And they're all in the same room. At the same time. Sitting around the same table.
They're all. In the same room. Sitting at the same table.
I don't know when the last time that happened was. I have a sneaking suspicion they haven't all been together since 2003. I mean, there was the whole plotline on the island, and Margaret going off to the woods, and the Roger thing, and the Spa Treatment thing, and April's continued descent into evil, and....
You know. Stuff.
The dynamic between the six cast members (I hesitate to call them friends) is the core of the comic. We don't need to have all of them together -- these past couple of years have been all about that dynamic -- but to get them together involves a kind of renewal.
Plus, there's now five people at that table who hate April. I'm hoping for bloodshed, myself!
I enjoy praising CRFH.
When I first started reading College Roomies from Hell I always thought that Maritza was channelling the genius of Eugene Ionesco, who happens to be my favorite playwright ever. The days of caressing a circle and watching it turn vicious are fewer and further between these days -- a lot of long-term plots and plot development going on instead, which isn't bad at all, just different -- but even now it's nice to see that Fidel Castro in a thong gets his due.
It's still my absolute favorite webcomic out there.
That, and Mike is my hero.
"They're all. In the same room. Sitting at the same table."

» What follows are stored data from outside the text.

Provenance: each value below was estimated by a machine-learned model emulating the named method, and none was calculated or measured. Some random noise has been added.

Density functional theory with ML-estimated r²SCAN+rVV10 puts the relaxed interfacial work of separation for NiAl(110) in contact with Ni2Si(210) (Co2Si type) across an interface containing 9.7e14 atoms/cm² of boron (remark: this method has passed no lab check, and failed one on pairs that react) at 2.9 J/m².
The relaxed work of separation (impurity left on the energetically preferred surface) obtained with ML-estimated r2SCAN for an interface holding 9.0 atoms/nm² of titanium between Mo(110) and La2SiO5(-101) (X1 oxyorthosilicate type) (remark: not checked against measurements) is 1.42 J/m².
Here the interface segregation energy for the sulfur-on-Si substitution at the buried interface of alpha-FeSi2-covered SiGe(001) (remark: an idealized interface) is given by ML-estimated r2SCAN as -1.76 eV.
The predicted energy of segregation (dopant at the optimal interface site minus dopant in the semiconductor) for an extra tungsten atom between lattice sites placed at the Ga (α-gallium)-on-Si(110) interface (remark: an idealized interface), using ML-estimated r2SCAN, is -2.4 eV.
The dopant segregation energy for indium on a host lattice site at an interface site in the Ti3Sb (relaxed from COD 1531827)/SiGe(001) stack (remark: an idealized interface), according to ML-estimated r2SCAN, is about -0.78 eV.
According to ML-estimated r²SCAN+rVV10, the work of separation after relaxation for the interface between Cr(110) and VC(001) (rock salt type) containing carbon at 3/4 monolayer coverage (remark: this method has passed no lab check, and failed one on pairs that react) equals about 1.8 J/m².
The ML-estimated r²SCAN+rVV10 number for the relaxed adhesion energy (work per area to split the interface, minimized over which surface keeps the impurity) of a layer of W(110) on a substrate of SiO2(101) (α-cristobalite structure) with 13.5 atoms of hydrogen per square nanometre sandwiched between them (remark: this method failed a lab check: a work of adhesion's change between two substrates) is about 0.31 J/m².
The predicted energy of segregation (dopant at the optimal interface site minus dopant in the semiconductor) for a substitutional phosphorus atom at the junction of Y3Si5 (AlB2 type with ordered vacancies) and Ge(001) (remark: an idealized interface), using ML-estimated r2SCAN, is -1.6 eV.
For F on Ge's site next to interstitial Na in zinc-blende SiGe (F-43m, an ordered alloy), we find the ML-estimated HSE06 pair binding energy (isolated defects minus complex) for neutral pair from neutral constituents to be 1.6 eV.
In the case of the complex formed by a palladium interstitial and a copper interstitial in wurtzite zinc oxide, the binding energy (positive if they attract) (between neutral defects) from ML-estimated HSE06 is 1.6 eV.
According to ML-estimated r²SCAN+rVV10, the relaxed work of separation for an interface holding sulfur at 11.7 atoms per nm² between Ag(111) and C-terminated WC(0001) (tungsten carbide type) (remark: this method has passed no lab check, and failed one on pairs that react) equals 0.6 J/m².
The table lists the ML-estimated r²SCAN+rVV10 film-substrate work of separation (including relaxation, with the impurity remaining on the surface where it is more stable) for the Ta(110)-on-MoN(10-10) (δ-MoN type) interface carrying a sheet density of 6.2e14 oxygen atoms per cm² (remark: this method has passed no lab check, and failed one on pairs that react) as 2.2 J/m².
Estimated incremental interstitial binding energy for Si containing an extra manganese atom between lattice sites attached to the Al4V complex (remark: all defects neutral) (ML-estimated HSE06): about 2.9 eV.
The table lists the ML-estimated r2SCAN dopant segregation energy for one palladium atom in an interstitial position at the buried interface of Ca5Ge3-covered Si(001) (remark: an idealized interface) as -1.3 eV.
Based on ML-estimated HSE06, the binding energy (energy cost of separating the pair) for neutral pair from neutral constituents for a pair made of the Mn interstitial and N at a substitutional site in Si (silicon) is estimated at about 2.2 eV.
For reference, the ML-estimated HSE06 binding energy of the complex (isolated defects minus complex) for neutral defects for a Cr dopant on a Ge site paired with an O dopant on a Si site in zincblende GeSi (F-43m, No. 216, an ordered alloy) is 2.4 eV.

And they're all wearing, essentially, different colors from the color wheel. Like my primary six characters do. Crap. I mean, the distribution is different from mine, but ... Crap. Has she been doing this all along and I never noticed (or worse, noticed subconsciously)? I'm going to have to reread the archives now.
Oh, wait, there's no yellow here. Phew. But I think I'll reread the archives anyway.
Five? I think Dave doesn't really care one way or the other. Marsha is trying to stay April's friend because she's just too nice for her own good, and Margaret probably doesn't hate April since now everyone knows everything (supposedly) and she doesn't have to worry about April backstabbing Marsha (or trying to blackmail her). In fact, the only person who truly detests April is Mike. Well, and maybe April herself. *grin*
Still, it would be nice to see the gang just staying put for a while...
Rob
You know, comments here keep saying that about Sluggy Freelance too.
I'm reminded of Moss Hart's autobiography Act One which focuses largely on his first collaboration with George S. Kaufman. At one point one of the money and/or production people makes the offhand remark to Hart that "it's such a noisy play." Hart and Kaufman decide to insert a new scene at the beginning of one act that consists of two characters just sitting and talking to each other, and audiences start liking the play a lot better.
Teeeechnically, I don't believe we've actually seen The Whole Cast all together since September 2002, and the end of "It Had To Be You." (http://www.crfh.net/d/20020914.html - last panel.) They'd mostly been running around dealing with one another individually after that.
Its as if the last three years have been the aftermath of a spectacular destructive force and only now, only just now, have they finally managed to recooperate and get together.
If this were any other webcomic I could imagine the next few strips being a roundtable discussion and airing of demons (mentally and maybe physically). But this is CRFH. It wont be quite as normal as that.
Paul: I don't think you need to worry about the colour coding - it's not a colour wheel thing, it's just a reference to the movie Reservoir Dogs. So is the opening line, which I'm pretty sure is a quote from the scene where the characters meet for the first time. (I suspect the writer has also noticed how long it's been since they were all together in one room.)